Options set here will be passed to the xgboost.Booster object when the model is initilaised. It allows you to have greater control over the model training process, catering to your specific learning task.

objective: reg:squarederror - Specifies the learning task and the corresponding learning objective. Here, it is set for regression tasks with squared error as the loss function. - Ideal for regression problems where the goal is to minimize the squared differences between the predicted and actual values.
eta: 0.15 (alias: learning_rate) - Controls the step size shrinkage used in the update to prevent overfitting by making the boosting process more conservative. - Recommended option is lower than the default (0.3) to make the model training process more conservative and potentially achieve better generalization on unseen data.
max_depth: 8 - Determines the maximum depth of a tree.
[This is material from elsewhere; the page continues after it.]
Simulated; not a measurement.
{"formula": "MgNb3Co8", "space_group": "P3m1", "property": "electric field gradients and quadrupole couplings", "method": {"name": "r²SCAN", "program": "dft", "known_error": "In our tests on 74 crystals, none a known magnet or with a U, 83 quadrupole couplings lay typically 10% from the measured ones, but small ones can be far off, and in four salts with nearly degenerate d orbitals Fe's Mössbauer splittings were mostly 1.6 to 3 times too large."}, "notes": ["The gradients are for atoms at rest. Vzz is the tensor's principal value of largest size. A coupling is the size of eQVzz/h, for the isotope's tabulated quadrupole moment Q (Stone, IAEA, INDC(NDS)-0833, 2021). A site's number counts its element's sites in the structure's order.", "The gradients are those of the magnetic state, whose order, uneven filling of the orbitals or slight distortion can give a site a gradient or an asymmetry that the structure's symmetry forbids. Where it makes a site's atoms differ, the largest is given. An NQR line leaves out the hyperfine field of that order, which would split it.", "The remaining notes are on the crystal's structure and ground state.", "r²SCAN puts the magnetic metals Cr, Fe and Co too low in energy beside many of their compounds, so one that has been made can seem unstable, most of all where that element is among its competing phases.", "r²SCAN can give a metal moments that are too large, or that the real one lacks, and can choose the wrong order."], "caution": "Some of these results are doubtful; see the notes after them.", "values": {"sites": {"Mg": {"Vzz_1e21_V_per_m2": 0.25, "asymmetry": 0.0, "isotope": "25Mg", "quadrupole_coupling_size_MHz": 1.18, "highest_NQR_line_MHz": 0.355}, "Nb1": {"Vzz_1e21_V_per_m2": 5.44, "asymmetry": 0.0, "Vzz_axis": "along c (towards a neighbouring Mg)", "isotope": "93Nb", "quadrupole_coupling_size_MHz": 42.1, "highest_NQR_line_MHz": 7.02}, "Nb2": {"Vzz_1e21_V_per_m2": -1.31, "asymmetry": 0.0, "Vzz_axis": "along c (towards a neighbouring Nb)", "isotope": "93Nb", "quadrupole_coupling_size_MHz": 10.1, "highest_NQR_line_MHz": 1.68}, "Nb3": {"Vzz_1e21_V_per_m2": -5.9, "asymmetry": 0.0, "Vzz_axis": "along c (towards a neighbouring Nb)", "isotope": "93Nb", "quadrupole_coupling_size_MHz": 45.7, "highest_NQR_line_MHz": 7.61}, "Co1": {"Vzz_1e21_V_per_m2": -3.15, "asymmetry": 0.0, "isotope": "59Co", "quadrupole_coupling_size_MHz": 32.0, "highest_NQR_line_MHz": 6.85}, "Co2": {"Vzz_1e21_V_per_m2": -4.41, "asymmetry": 0.0, "isotope": "59Co", "quadrupole_coupling_size_MHz": 44.8, "highest_NQR_line_MHz": 9.59}, "Co3": {"Vzz_1e21_V_per_m2": -3.34, "asymmetry": 0.57, "isotope": "59Co", "quadrupole_coupling_size_MHz": 34.0, "highest_NQR_line_MHz": 7.03}, "Co4": {"Vzz_1e21_V_per_m2": 2.28, "asymmetry": 0.54, "isotope": "59Co", "quadrupole_coupling_size_MHz": 23.1, "highest_NQR_line_MHz": 4.81}}}, "structure": {"cell": {"a": 4.788, "c": 7.867}, "sites": [["Mg", "1a", 0, 0, 0], ["Nb", "1a", 0, 0, 0.3796], ["Nb", "1b", "1/3", "2/3", 0.4979], ["Nb", "1b", "1/3", "2/3", 0.8707], ["Co", "1c", "2/3", "1/3", 0.4377], ["Co", "1c", "2/3", "1/3", 0.9386], ["Co", "3d", 0.4973, 0.5027, 0.1871], ["Co", "3d", 0.8359, 0.1641, 0.6891]], "relaxed_in": "r²SCAN", "starting_structure": "a calculated one from the Alexandria database"}, "ground_state": {"method": "r²SCAN", "program": "dft", "energy_above_hull_meV_per_atom": 18, "magnetic_order": "ferromagnetic"}, "notes_on_the_results": {"notes": ["By Löwdin's projections, Nb1's d orbitals hold 4.53 electrons, and dxy + dx²−y² − (dxz + dyz)/2 − dz² is +0.15, with z along the axis of Vzz; Nb2's d orbitals hold 4.48 electrons, and dxy + dx²−y² − (dxz + dyz)/2 − dz² is 0.00, with z along the axis of Vzz; Nb3's d orbitals hold 4.60 electrons, and dxy + dx²−y² − (dxz + dyz)/2 − dz² is −0.15, with z along the axis of Vzz. These counts move charge from anions to cations, so they compare only between sites with like neighbours, and to about 0.03 electron. A positive imbalance makes Vzz more positive, but uneven p orbitals, which aren't counted, often outweigh it.", "At Mg, Co1, Co2, Co3 and Co4, a coarser mesh of k-points may change the gradient by up to a quarter, or by 0.04 × 10²¹ V/m² where it is small."]}, "run_times": {"this_property": ["r²SCAN single point with electric field gradients, 2 runs (12 atoms, spin-polarised): 56 s (756 k-points) and 1.7 min (1,352 k-points) on 16 vCPUs (AMD EPYC).", "r²SCAN single point (12 atoms, 864 k-points, spin-polarised): 75 s on 16 vCPUs (AMD EPYC).", "Together these used 62 vCPU-minutes."]}}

Deeper trees can model more complex patterns but might overfit. - Increased from the default (6) to allow the model to capture more complex relationships in the data without excessively risking overfitting.
eval_metric: auc - Evaluation metric for validation data, important for classification tasks. - Using AUC (Area Under the Curve) as it is effective for binary classification problems, particularly useful in imbalanced datasets.
nthread: 16 - Number of parallel threads used to run XGBoost. - Increased to speed up computation. The exact value can be adjusted based on the machine’s CPU cores available for parallel processing.
num_parallel_tree: 1 - Number of trees to grow per iteration. Used for boosted random forests. - Set to 1 for standard boosting. Increasing this creates a forest of trees for each iteration and can be used for models like random forests.
subsample: 1 - Fraction of training instances to be randomly sampled for building trees, to prevent overfitting. - Set to 1 to use all data, indicating confidence in the dataset’s representativeness and the model’s resilience against overfitting.
tree_method: hist - Specifies the tree construction algorithm used in XGBoost. Options include exact, approx, and hist, among others. - Hist is chosen for faster computation time compared to the exact method, especially suitable for datasets with a large number of observations or features.

Strategy options#

Strategies in FL-XGBoost are a lot different than strategies for Neural networks strategy.

There are some common strategy parameters like fraction _fit, fraction_evaluate, min_fit_clients, min_evaluate_clients, min_available_clients.

The most important strategy parameters for FL-XGBoost are the following :

num_local_rounds (int, optional): The number of local rounds of training to perform on the device. The default value is 1.
normalized_learning_rate (bool, optional): Whether to normalize the learning rate based on the number of samples each client contributes. The default value is False.

OctaiPipe provides three strategies for FL_XGBoost :

bare-bone : When the strategy parameter num_local_rounds is 1 meaning clients are training 1 tree at their local end and sending 1 tree to the server for aggregation.
tree+ : When the strategy parameter num_local_rounds is greater than 1 meaning clients are training multiple trees at their end and sending those to the server for aggregation. This will enable the clients to make fewer connections to the server and hence and hence this strategy is more robust to Intermittent devices network connection.
Norm-LR : This strategy can be used by setting normalized_learning_rate = True. This strategy will adjust the learning rate per client according to their number of datapoints hence tackling the data heterogeinity due to different data size among clients.